I'm only getting about 15-20 fps at the bridge (35 fps with r_scene_multithreading on). Technically playable, yes, but far from the rendering deadline. Sniff! Stupid map! :)
User avatar
Rachael
Posts: 13836
Joined: Tue Jan 13, 2004 1:31 pm
Preferred Pronouns: She/Her

Re: QZDoom - ZDoom with True-Color (Version 1.2.2 released!)

Post by Rachael »

It's still better than the 5-10 it was getting before. :)
User avatar
Graf Zahl
Lead GZDoom+Raze Developer
Lead GZDoom+Raze Developer
Posts: 49188
Joined: Sat Jul 19, 2003 10:19 am
Location: Germany

Re: QZDoom - ZDoom with True-Color (Version 1.2.2 released!)

Post by Graf Zahl »

Gotta have to try. I was getting 12 fps there, which is virtually unplayable.

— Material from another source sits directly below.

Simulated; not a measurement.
{"fragment": "SiClI3", "formula": "SiClI3", "face": "MnP-type RhSi(011)", "about": "Part of a network of reactions for the thermal atomic layer deposition of RhSi on itself. The slab was cut from the crystal at rev-vdW-DF2's lattice (a = 5.570, b = 3.107, c = 6.393 Å), and is 7.0 Å thick, with its lowest 50% of atoms held and Si outermost. In rev-vdW-DF2 it had the lowest surface energy of 38 endings of 9 low-index faces that aren't polar, each in its smallest cell, at chemical potentials midway between those of the film's equilibria with its two neighbouring solids. In rev-vdW-DF2's tests of this slab with Cl, CO and an adatom, a finer k-mesh than the energies' moved an energy of adsorption by up to 0.02 eV (1.2%), and more held layers by 0.05 eV (3.8%), where the percentages are of those energies' mean size. The film is taken to be this form of the crystal, though it may grow in another, or be amorphous.", "method": "Plane-wave PAW DFT. rev-vdW-DF2 made the structures and vibrations, from starts that learned potentials proposed, and r²SCAN+rVV10, optB88-vdW and RPBE are single points on those structures. optB88-vdW is close kin to rev-vdW-DF2, so their agreement shows little, and RPBE has no dispersion, so it binds large fragments too weakly. A star marks what is adsorbed. Each fragment is alone in its cell on a clean face, where a film that grows is crowded and rough. Energies are electronic, with no zero-point energy unless they say so. The slab is Rh48Si48, with its lowest 48 atoms held, in a cell of 1.58 nm² by 25 Å, with a dipole correction. Its k-mesh is 2×2 shifted for structures and 2×2 shifted for energies, which are extrapolated from a Gaussian smearing of 0.2 eV. Each energy had a search for lower electronic states. rev-vdW-DF2's also tested for a magnet, and the other methods have spin only where it found one. Free molecules and solids were relaxed in rev-vdW-DF2 too, in cells and meshes of their own, and each method has one cutoff for them and the slab. Atoms count as bonded within 1.22 times the sum of their covalent radii plus 0.1 Å, and hollows of different stacking aren't told apart.", "search": "The learned potential PET-MAD relaxed 112 starts, which were made by bringing the free molecule down onto the face, so a form that lies behind a barrier isn't among them. It then tried 96 changes to the lowest. Another learned potential relaxed 144 more starts. DFT relaxed 5 of the proposed structures.", "known_errors": ["Against 9 binding energies of H, O and small molecules on Ru, Rh and Ir, derived from measurements, the mean absolute error was 0.33 eV (29% of the mean size) in rev-vdW-DF2, 0.49 (43%) in r²SCAN+rVV10, 0.33 (29%) in optB88-vdW and 0.29 (25%) in RPBE. In rev-vdW-DF2, all of them were too strong. RPBE's error is mostly that of NH₃ and two alkanes, which it binds too weakly or not at all. In rev-vdW-DF2, 7 differences between them of over 0.2 eV (0.61 on average) were 25% off, and 100% had the right sign. So rev-vdW-DF2 missed our pass mark (0.2 eV and 25%, with differences under 50% off and 85% right in sign). Trends between faces are barely tested. No measured case had a halogen, a precursor or a large ligand, or was on Mo or a compound.", "A random 75 early fragments were searched again, about three times as hard and from another seed. In rev-vdW-DF2 that found a state over 0.1 eV lower (3% of a mean formation energy) in 6 of them, by at most 0.8 eV. The larger ones among them had had about 50 to 65 starts on PET-MAD, where later ones have 112."], "adsorption_energy_eV": {"reaction": "SiClI3(g) → SiClI3*", "rev-vdW-DF2": -0.95, "r²SCAN+rVV10": -0.96, "optB88-vdW": -1.04, "RPBE": 0.43, "range": "1.47 eV, 174% of their mean size (0.09 eV without RPBE)", "signs": "differ"}, "formation_energy_eV": {"reaction": "HCl(g) + SiH4(g) + 3 HI(g) → SiClI3* + 4 H2(g)", "rev-vdW-DF2": -3.71, "r²SCAN+rVV10": -3.82, "optB88-vdW": -3.88, "RPBE": -1.97, "range": "1.91 eV, 57% of their mean size (0.17 eV without RPBE)", "signs": "agree"}, "desorption": {"about": "Whole, by detailed balance with an ideal gas, assuming that every collision sticks with no barrier, on 15 sites a nm². It may react sooner. The adsorbate's atoms vibrate harmonically on a rigid slab, with imaginary modes and those under 50 cm⁻¹ raised to that, which understates the entropy of what is loosely bound.", "°C": [200, 300, 400], "rev-vdW-DF2_zero_point_change_on_adsorbing_eV": 0.0, "free_energy_of_adsorption_at_10_Pa_eV": {"rev-vdW-DF2": [0.36, 0.62, 0.88], "r²SCAN+rVV10": [0.35, 0.62, 0.87], "optB88-vdW": [0.27, 0.53, 0.79]}, "log10_rate_constant_per_s": {"rev-vdW-DF2": [7.4, 9.0, 10.1], "r²SCAN+rVV10": [7.4, 9.0, 10.0], "optB88-vdW": [6.5, 8.2, 9.4], "range": [0.9, 0.8, 0.7]}, "unbound_at_this_structure_or_too_weakly_bound_for_a_rate_in": ["RPBE"]}, "in_rev-vdW-DF2": {"bonded": "I to 1 Rh (×2)", "bonds_to_the_slab_Å": {"I4–Rh(s)": [3.06], "I5–Rh(s)": [2.92]}, "own_bonds_Å": {"Cl1–Si2": 2.07, "Si2–I3": 2.49, "Si2–I4": 2.52, "Si2–I5": 2.53}, "bader_charge_e": 0.03, "bader_charges_e": {"Cl1": -0.71, "Si2": 1.6, "I3": -0.34, "I4": -0.28, "I5": -0.23}, "work_function_eV": {"clean": 4.84, "with_it": 4.6}, "d_band_centre_of_the_bonded_atoms_when_clean_eV": -2.07, "largest_move_of_a_slab_atom_Å": 0.12, "wavenumbers_cm-1": "13 23 27 31 38 49 63 65 89 97 106 150 327 350 517", "poses_and_their_eV_above_it_on_the_structures_mesh": [["I to 1 Rh (×2)", 0.0], ["I to 1 Rh; I to 1 Si", 0.19]], "structure_Å": "Cl1 0.00 0.00 5.46; Si2 0.40 -0.30 3.46; I3 2.43 -1.74 3.24; I4 -1.62 -1.35 2.38; I5 0.77 1.84 2.17; Rh(s) -2.19 -0.26 -0.43; Rh(s) 1.98 1.28 -0.42"}, "doubts": ["Some of these results are doubtful; see the notes after them."], "notes_on_the_results": {"doubts": ["In DFT 1 of its 5 starts didn't stay whole, and the lowest of those became SiClI2* + I*, so this minimum may be a high and short-lived one, whose energy is no guide to how strongly the face binds it."]}, "run_times": ["a search for a fragment's poses with the learned potential PET-MAD (101 atoms): 569 s on 16 vCPUs (AMD EPYC).", "relaxations with a learned potential, and not DFT (101 atoms): 19 s on one shared H100.", "rev-vdW-DF2 relaxation of a slab, 6 runs (96 to 101 atoms): 34 to 800 s each on 16 vCPUs (AMD EPYC, Intel Xeon).", "rev-vdW-DF2 single point on a slab, with a search for lower electronic states, 3 runs (96 to 101 atoms): 30 to 374 s each on 16 vCPUs (AMD EPYC, Intel Xeon).", "r²SCAN+rVV10 single point on a slab, with a search for lower electronic states, 2 runs (96 to 101 atoms): 138 to 164 s each on 16 vCPUs (AMD EPYC).", "optB88-vdW single point on a slab, with a search for lower electronic states, 2 runs (96 to 101 atoms): 26 to 80 s each on 16 vCPUs (AMD EPYC, Intel Xeon).", "RPBE single point on a slab, with a search for lower electronic states, 2 runs (96 to 101 atoms): 19 to 64 s each on 16 vCPUs (AMD EPYC, Intel Xeon).", "rev-vdW-DF2 force constants of an adsorbate by finite differences in the DFT code (101 atoms): 427 s on 16 vCPUs (AMD EPYC)."]}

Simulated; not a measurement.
{"formula": "BiInSbO6", "space_group": "P4_2nm", "property": "optical response and colour of a metal", "method": {"name": "r²SCAN", "program": "dft", "known_error": "In our tests on 21 metals, its reflectance near 633 nm missed the measured one by 4 percentage points in the median, but by 19 to 28 in copper, TiN and AuAl₂, and in an earlier test by 38 in VN."}, "notes": ["The spectrum is that of independent particles, without local fields or spin–orbit coupling. The free electrons' damping isn't calculated, but taken as 0.1 eV. The transitions between bands are smeared by 0.1 eV, and their lifetimes, which would smooth peaks and dips, are left out.", "A reflectance is a flat surface's at normal incidence, and the colour is that of its mirror reflection in daylight. They and ε are means over polarisations. The film is free-standing and has that mean ε, and the sunlight is AM1.5G. The sphere is far smaller than the wavelength, and a value for a range is a mean over photon energy. The dip is the lowest clear local minimum from 390 to 750 nm, and its place is only rough.", "The lowest plasmon is taken as the first energy at which ε₁ rises through zero with an ε₂ under 2, or under 5 if that zero is sharp. The strongest peak of energy loss can lie far higher.", "The remaining notes are on the crystal's structure and ground state.", "By the formula's charges, its Bi or Sb has a partly filled s shell, so in the real crystal those ions may split into two valences and open a gap. In our tests BaBiO₃, SrBiO₃ and BiO₂ were metals with one Bi site, but had gaps in lower forms with two."], "structure": {"cell": {"a": 4.893, "c": 9.96}, "sites": [["Bi", "2a", 0, 0, 0], ["In", "2a", 0, 0, 0.3307], ["Sb", "2a", 0, 0, 0.6662], ["O", "4c", 0.1825, 0.1825, 0.5094], ["O", "4c", 0.1901, 0.1901, 0.8175], ["O", "4c", 0.2111, 0.2111, 0.1685]], "relaxed_in": "r²SCAN", "starting_structure": "a calculated one from the Alexandria database"}, "values": {"unscreened_plasma_energy_of_free_electrons_eV": 2.08, "least_unscreened_plasma_energy_over_polarisations_eV": 1.04, "polarisation_of_plasmon_and_onset": "across c", "lowest_plasmon_eV": 1.23, "interband_onset_eV": null, "width_of_clear_window_above_plasmon_eV": 0.79, "reflectance_percent": {"450 nm": 14, "550 nm": 19, "633 nm": 15, "650 nm": 15}, "permittivity_at_633_nm": {"ε1": 5.2, "ε2": 0.69}, "dip_in_reflectance": {"wavelength_nm": 500, "reflectance_percent": 13}, "interband_ε2": {"0.5 eV": 7.3, "0.75 eV": 2.1, "1 eV": 0.29, "1.25 eV": 0.02, "1.5 eV": 0.01, "2 eV": 0.82, "3 eV": 1.4, "5 eV": 1.7}, "colour_CIELAB": {"L*": 48, "a*": -1, "b*": 7, "C*": 7}, "sunlight_absorbed_by_an_opaque_piece_percent": 77, "daylight_through_a_10_nm_film_percent": 77, "width_of_hyperbolic_range_eV": 0.36, "absorption_of_a_small_sphere_in_water_um2_per_um3": {"400 to 700 nm": 6.2, "700 to 1350 nm": 9.4}, "mean_interband_ε2_from_800_to_2500_nm": 1.4}, "ground_state": {"method": "r²SCAN", "program": "dft", "energy_above_hull_meV_per_atom": 70, "magnetic_order": "none"}, "notes_on_the_results": {"notes": ["The free electrons' plasma energy is 2.08 eV (2.4 across c and 1.0 along c). The plasmon is given for light polarised across c, where the crystal conducts best. With the transitions between bands, the lowest plasmon lies at 1.23 eV, where that polarisation's ε₁ rises through zero and ε₂, with the free electrons' part, is 0.37. By axis, the lowest plasmons are: 1.23 eV across c and 0.79 eV (a zero at 0.30 eV is too damped) along c.", "Up to 8 eV, the mean ε₂ of the transitions between bands has local peaks of 3.0 at 2.3 eV, 3.8 at 3.4 eV and 3.6 at 5.5 eV. For light polarised across c, the ε₂ of the transitions between bands is already over 1 at 0.3 eV, the lowest energy that is looked at, so no onset is given. But it falls under 1 higher up. Counting only energies below 5 eV, it stays there longest from 0.90 eV, and that stretch ends at 2.01 eV. It stays under 1 from the plasmon up to 2.01 eV, which is a clear window of 0.79 eV.", "At 633 nm, depending on the polarisation, it reflects 14% across c and 19% along c, a contrast of 5 points.", "Between 0.5 and 5 eV, a small sphere of it in water absorbs with its most prominent peak at 0.98 eV, where its cross-section for each volume is 61 μm² per μm³ and ε is −3.4 + 1.1i for the polarisation that absorbs most. The sphere's plasmon needs ε₁ near −3.5 and a small ε₂.", "From 0.82 eV to 1.18 eV the crystal is hyperbolic: ε₁ is negative for one polarisation and positive for another, and in both larger in size than ε₂. The loss matters least at 0.96 eV, where ε is −3.7 + 1.3i across c and 2.5 + 0.17i along c. Its lower end is set by the positive ε₁, and just beyond it ε is 0.51 + 0.56i along c. Its upper end is set by the negative ε₁, and just beyond it ε is −0.37 + 0.42i across c."]}, "run_times": {"this_property": ["r²SCAN single point with independent-particle optics (18 atoms, 294 k-points, 147-point k-mesh for the optics, 155 bands, k·p interpolation between the k-points): 1.8 min on 4 vCPUs (Intel Xeon)."]}}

EDIT: The latest build runs at 20 fps, that's a nice speedup.

And just for fun: ZDoomGL renders that scene at 3 fps. Ouch! I'd really like to find out one day what makes that renderer tank this badly but that's not going to be easy to find.
User avatar
Graf Zahl
Lead GZDoom+Raze Developer
Lead GZDoom+Raze Developer
Posts: 49188
Joined: Sat Jul 19, 2003 10:19 am
Location: Germany

Re: QZDoom - ZDoom with True-Color (Version 1.2.2 released!)

Post by Graf Zahl »

One more thing: Have you ever compared performance of STL classes vs. ZDoom's own TArray and TMap? I generally found that ZDoom's are a bit better because they are not so convolutedly programmed as the STL.
dpJudas
 
 
Posts: 3145
Joined: Sat May 28, 2016 1:01 pm

Re: QZDoom - ZDoom with True-Color (Version 1.2.2 released!)

Post by dpJudas »

I haven't compared the performance, no. I'm using the STL classes out of laziness - I already know their performance characteristics, while I'm not 100% sure for TArray and TMap. In particular in this case I'm heavily relying on the containers building up a reserve so that allocations stop once they reached a natural large size. TArray and TMap probably does the same, but then I had to stop up and check.

By the way, if you enable r_scene_multithreaded it splits the screen into N segments and then runs the entire BSP walking N times on worker threads. I'm able to do this now because there are no globals left in the renderer except for camera light and viewport setup. What is show-stopping r_scene_multithreaded is that loading textures is not thread-safe and portals need to change the viewport variables. Still trying to figure out a good way to make the texture manager access thread safe, and for the viewport thing the problem is that ViewPos and friends in r_utility are globals also used by the GL renderer.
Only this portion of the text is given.